The Consumer Financial Protection Bureau (CFPB) issued a report detailing reverse mortgage advertisements and their potential risk to older consumers. The CFPB found that, after viewing reverse mortgage advertisements, focus group and interview participants were confused or had misconceptions about important features and terms of reverse mortgage loans.
“Incomplete or inaccurate statements made in advertisements about reverse mortgages can pose serious risks to older Americans,” the CFPB report said. “While advertisements frequently do not describe all the details of the particular product or service being advertised, the incompleteness of reverse mortgage ads raises heightened concerns because reverse mortgages are complex loans used by older, often financially vulnerable homeowners.”

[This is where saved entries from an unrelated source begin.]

Simulation summary

| Crystal | Space group | Method | Result |
|---|---|---|---|
| Mg4Ir3Cu | I4/mmm | r²SCAN | mean Bader charge on magnesium atoms 1.61 e; mean Bader charge on iridium atoms -1.91 e; mean Bader charge on copper atoms -0.68 e |
| MnRh$_{5}$In$_{4}$ | P4/mmm, No. 123 | r²SCAN | mean Bader charge on manganese atoms 0.84 e; mean Bader charge on rhodium atoms -0.72 e; mean Bader charge on indium atoms 0.68 e |
| Mg$_{4}$Sn | Imma, No. 74 | r²SCAN | mean Bader charge on magnesium atoms 0.75 e; mean Bader charge on tin atoms -3.01 e |
| andradite (Ca$_{3}$Fe$_{2}$Si$_{3}$O$_{12}$) | - | r2SCAN+U | mean Bader charge on calcium atoms 1.61 e; mean Bader charge on iron atoms 2.00 e; mean Bader charge on silicon atoms 3.30 e; mean Bader charge on oxygen atoms -1.56 e |
| Mn3V2O8 | Cmce | r2SCAN+U | mean Bader charge on manganese atoms 1.61 e; mean Bader charge on vanadium atoms 2.27 e; mean Bader charge on oxygen atoms -1.17 e |
| Zr$_{3}$Ni$_{2}$Zn$_{3}$ | P$\bar{6}$2m, No. 189 | r²SCAN | mean Bader charge on zirconium atoms 1.48 e; mean Bader charge on nickel atoms -1.34 e; mean Bader charge on zinc atoms -0.58 e |
| RuS$_{3}$Cl$_{8}$ | P$\bar{1}$, No. 2 | r2SCAN+rVV10 | mean Bader charge on ruthenium atoms 0.86 e; mean Bader charge on sulfur atoms 0.44 e; mean Bader charge on chlorine atoms -0.27 e |
| CuGaCrO$_{4}$ | P4$_{1}$22, No. 91 | r2SCAN+U | mean Bader charge on copper atoms 1.21 e; mean Bader charge on gallium atoms 1.98 e; mean Bader charge on chromium atoms 1.87 e; mean Bader charge on oxygen atoms -1.27 e |
| SrIn2Bi | P4/mmm | r2SCAN+rVV10 | mean Bader charge on strontium atoms 1.30 e; mean Bader charge on indium atoms -0.21 e; mean Bader charge on bismuth atoms -0.88 e |
| Ca$_{3}$Ag$_{8}$Sn | R3m, No. 160 | r²SCAN | mean Bader charge on calcium atoms 1.38 e; mean Bader charge on silver atoms -0.46 e; mean Bader charge on tin atoms -0.43 e |
| CrMn$_{6}$Ge$_{6}$ | P6/mmm, No. 191 | r²SCAN | mean Bader charge on chromium atoms 0.85 e; mean Bader charge on manganese atoms 0.30 e; mean Bader charge on germanium atoms -0.44 e |
| C$_{26}$H$_{16}$F$_{8}$P$_{2}$ | P$\bar{1}$, No. 2 | r2SCAN+rVV10 | mean Bader charge on carbon atoms 0.03 e; mean Bader charge on hydrogen atoms 0.08 e; mean Bader charge on phosphorus atoms 1.72 e; mean Bader charge on fluorine atoms -0.69 e |
| YNiRuSi2 | I-4m2 | r²SCAN | mean Bader charge on yttrium atoms 1.74 e; mean Bader charge on nickel atoms -0.45 e; mean Bader charge on ruthenium atoms -1.29 e; mean Bader charge on silicon atoms 0.00 e |
| UPuO$_{4}$ | R$\bar{3}$m, No. 166 | r2SCAN+U | mean Bader charge on uranium atoms 2.84 e; mean Bader charge on plutonium atoms 2.21 e; mean Bader charge on oxygen atoms -1.26 e |
| Ho$_{2}$Pd$_{2}$Pb | P4/mbm, No. 127 | r²SCAN | mean Bader charge on holmium atoms 1.59 e; mean Bader charge on palladium atoms -1.26 e; mean Bader charge on lead atoms -0.65 e |
| Y$_{2}$I$_{2}$Cl | C2/m, No. 12 | r2SCAN+rVV10 | mean Bader charge on yttrium atoms 1.14 e; mean Bader charge on iodine atoms -0.73 e; mean Bader charge on chlorine atoms -0.82 e |
| Ba6Pt2Zn | P-31m | r²SCAN | mean Bader charge on barium atoms 0.92 e; mean Bader charge on platinum atoms -1.88 e; mean Bader charge on zinc atoms -1.75 e |
| RbNaNpF$_{6}$ | P$\bar{3}$1c, No. 163 | r2SCAN+U | mean Bader charge on rubidium atoms 0.93 e; mean Bader charge on sodium atoms 0.91 e; mean Bader charge on neptunium atoms 2.77 e; mean Bader charge on fluorine atoms -0.77 e |
| Ta$_{2}$Sb$_{5}$S$_{12}$ | C2/m, No. 12 | r2SCAN+rVV10 | mean Bader charge on tantalum atoms 2.10 e; mean Bader charge on antimony atoms 1.31 e; mean Bader charge on sulfur atoms -0.89 e |
| Ca3Sc2ZrAs6 | C2/m | r²SCAN | mean Bader charge on calcium atoms 1.42 e; mean Bader charge on scandium atoms 1.68 e; mean Bader charge on zirconium atoms 1.83 e; mean Bader charge on arsenic atoms -1.57 e |
| Th$_{2}$Fe$_{17}$H$_{3}$ | R$\bar{3}$m, No. 166 | r²SCAN | mean Bader charge on thorium atoms 1.72 e; mean Bader charge on iron atoms -0.11 e; mean Bader charge on hydrogen atoms -0.52 e |
| Ca$_{3}$Fe$_{4}$Si$_{4}$ | I$\bar{4}$3m, No. 217 | r²SCAN | mean Bader charge on calcium atoms 1.37 e; mean Bader charge on iron atoms -0.10 e; mean Bader charge on silicon atoms -0.93 e |
| gold diantimonide (AuSb$_{2}$) | Cmcm, No. 63 | r2SCAN+rVV10 | mean Bader charge on gold atoms -0.65 e; mean Bader charge on antimony atoms 0.33 e |
| Sc$_{4}$TeSe$_{2}$ | Cmcm, No. 63 | r²SCAN | mean Bader charge on scandium atoms 1.30 e; mean Bader charge on tellurium atoms -1.72 e; mean Bader charge on selenium atoms -1.74 e |
| TaNb$_{2}$Zn | P4mm, No. 99 | r²SCAN | mean Bader charge on tantalum atoms 0.26 e; mean Bader charge on niobium atoms 0.21 e; mean Bader charge on zinc atoms -0.69 e |
| Rh$_{3}$Cu$_{5}$ | Cmmm, No. 65 | r²SCAN | mean Bader charge on rhodium atoms -0.25 e; mean Bader charge on copper atoms 0.15 e |
| Ba$_{4}$Bi$_{3}$ScO$_{12}$ | Im$\bar{3}$m, No. 229 | r²SCAN | mean Bader charge on barium atoms 1.60 e; mean Bader charge on bismuth atoms 2.36 e; mean Bader charge on scandium atoms 2.10 e; mean Bader charge on oxygen atoms -1.30 e |
| monoclinic tungstic oxide | P2$_{1}$/c, No. 14 | r²SCAN | mean Bader charge on tungsten atoms 3.18 e; mean Bader charge on oxygen atoms -1.06 e |
| LiAcUO$_{5}$ | C2/c, No. 15 | r²SCAN | mean Bader charge on lithium atoms 0.90 e; mean Bader charge on actinium atoms 2.34 e; mean Bader charge on uranium atoms 2.96 e; mean Bader charge on oxygen atoms -1.24 e |
| LaRhPdGe$_{2}$ | P4/nmm, No. 129 | r²SCAN | mean Bader charge on lanthanum atoms 1.61 e; mean Bader charge on rhodium atoms -0.65 e; mean Bader charge on palladium atoms -0.89 e; mean Bader charge on germanium atoms -0.04 e |
| CuZnSe$_{2}$ | R3m, No. 160 | r²SCAN | mean Bader charge on copper atoms 0.51 e; mean Bader charge on zinc atoms 0.80 e; mean Bader charge on selenium atoms -0.66 e |
| VRhAs | Pnma | r²SCAN | mean Bader charge on vanadium atoms 1.15 e; mean Bader charge on rhodium atoms -0.58 e; mean Bader charge on arsenic atoms -0.57 e |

The CFPB interviewed 59 homeowners age 62 and older (48 participated in focus groups, 11 were interviewed one-on-one) and showed them 97 reverse mortgage advertisements (15 direct mail, 30 online, 3 radio, 6 print and 43 television ads).
Based on these focus groups and interviews, the CFPB also found that the participants had misconceptions about important features and terms of reverse mortgage loans and often believed the federal government provided consumer protections for reverse mortgages.
According to its latest Supervisory Highlights (from winter 2015), the CFPB found that, for mortgage originations, some institutions improperly used advertisements with triggering terms without the required additional disclosures.
“Regulation Z requires advertisements to include disclosures when certain triggering terms are advertised. Examiners found in one or more institutions that social media advertising was not subject to monitoring or compliance audit, which are components of an effective compliance management system. Loan originators created their own advertisements and content. Loan originators advertised the length of payment, amount of payments, numbers of payments, and finance charges, without providing the required disclosures, a violation of Regulation Z,” the CFPB stated within the Highlights.
There were no enforcement actions regarding reverse mortgages announced in the Highlights; however, product disclosures have been among the CFPB’s top interests.